When people say that apperception = the mind becomes aware of itself...

Is that equivalent to apperception = to see not just what the eye sees but what it is to see = to see not just what the eye sees, but "the mind becomes aware of itself" ?

yes; for though 'to see' and 'to apprehend' are not actually exchangeable as technically speaking 'to see' is what the eye does and 'to apprehend' is what the mind does, even more strictly speaking they are not separable either (for how will you find the mind apart from the eye? ... the ear? ... the body? ... the nose? ... the tongue?). in this sense, apprehending what it is to see is an example of the mind become aware of itself.


Daniel Johnson:

I appreciate your response. This question has been on my mind for a long time of what was meant by the phrase "the mind aware of itself"

apperception is where one entirely disappears (and leaves no trace).

tarin

RE: Introduction and basic history
Answer
11/23/10 12:44 PM as a reply to tarin greco.
many thanks for bringing up this topic, as this aspect of apperception has been central to my practice the past few months, and in my opinion has helped the most in the huge reduction of mind noise. Discussing apperception in terms of seeing helps clarify it for me, as I have not been totally sure of what people mean by it, including Richard, until now. With eyes open, either on or off the cushion, inclining my mind towards apperception has led more and more to just pure perception, with little to no sense of self, as Tarin mentions. One thing I have really like about this technique is it can be applied anywhere, and from this state I can either explore the PCE, or can investigate experience/sensations at a much deeper level, which I have been doing mostly lately. With eyes closed apperception can also be summoned; it's characterized by a bright, very distinct and vivid awareness, as if a light has been switched on. Maybe somebody can correct me here if I'm wrong, but I am assuming this is what people mean when they say turning awareness on itself, or dwelling in the witness. I am also assuming this is what is meant by direct path, and this is where Ramana's metaphor can be applied, of the stick that pokes at the fire eventually being consumed by the fire. And back to Richard, when he says 'consciousness becoming conscious of itself' - I assume this is what he means. Any comments?

RE: Introduction and basic history
Answer
11/23/10 5:23 PM as a reply to tarin greco.
Thank you very much for your reply, tarin. And, also thank you for splitting the thread, as I wasn't sure the proper etiquette on that kind of thing.

Your answer clarifies a lot, but your last statement brings new questions!

tarin greco:

apperception is where one entirely disappears (and leaves no trace).


Perhaps I have difficulty understanding these things in non-spiritual ways. For "the mind becomes aware of itself" I just could get what was meant by that statement in a down-to-earth factual way... it sounded so spiritual... sorta equivalent to Conciousnes turns back on Itself or something... like "being" aware of "being." But, the way you described it with relation to the eyeball and the physical event of seeing has helped a lot.

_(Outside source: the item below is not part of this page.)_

Relaxed structures: Ga5Al3Sb8

In Ga5Al3Sb8, one Sb atom in 16 (next to 3 Al and 1 Ga) was replaced by Si, As or Se. All runs used one cell of 32 atoms, in which the atoms and the lattice relaxed.

Ga5Al3Sb8 (Cmm2), relaxed in r2SCAN:
{"group": "Cmm2", "cell": {"a": 8.707, "b": 8.707, "c": 12.273}, "sites": [["Al", "2b", 0, 0.5, 0.4993], ["Al", "4c", 0.25, 0.25, 0.7505], ["Ga", "2a", 0, 0, 0.001], ["Ga", "2a", 0, 0, 0.4987], ["Ga", "2b", 0, 0.5, 0.0011], ["Ga", "4c", 0.25, 0.25, 0.2495], ["Sb", "4d", 0.2494, 0, 0.374], ["Sb", "4d", 0.2497, 0.5, 0.8763], ["Sb", "4e", 0, 0.2491, 0.6245], ["Sb", "4e", 0, 0.2502, 0.1252]]}

Ga5Al3Sb8 (Cmm2), relaxed in PBEsol:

Now, the same with "one entirely disappears"... at first glance, that sounds spiritual again... like a unitive experience, or perhaps like: "the self is absorbed into being itself" kind of thing. Perhaps you could help me bring it down to earth a bit.

My experience of apprehending what it is to see was one in which there could be no room for a self, because the experiencing was so direct. As I reflect on it now, it was in some way like "I" disappeared entirely, but not in a mystical way at all. It was more like "I" disappeared and what was left was the physical sensations which were there all along (and the apprehension of those sensations), but as there was no "I" process distorting the experience, it was experienced with a different quality from the ordinary quality of daily life. There was nothing special about it though, and maybe that's where I'm confusing the PCE with a mystical experience. Would it be accurate to say that the PCE isn't special?

Thanks again for your response, and all that you've written here on this website. I'm enjoying it thoroughly.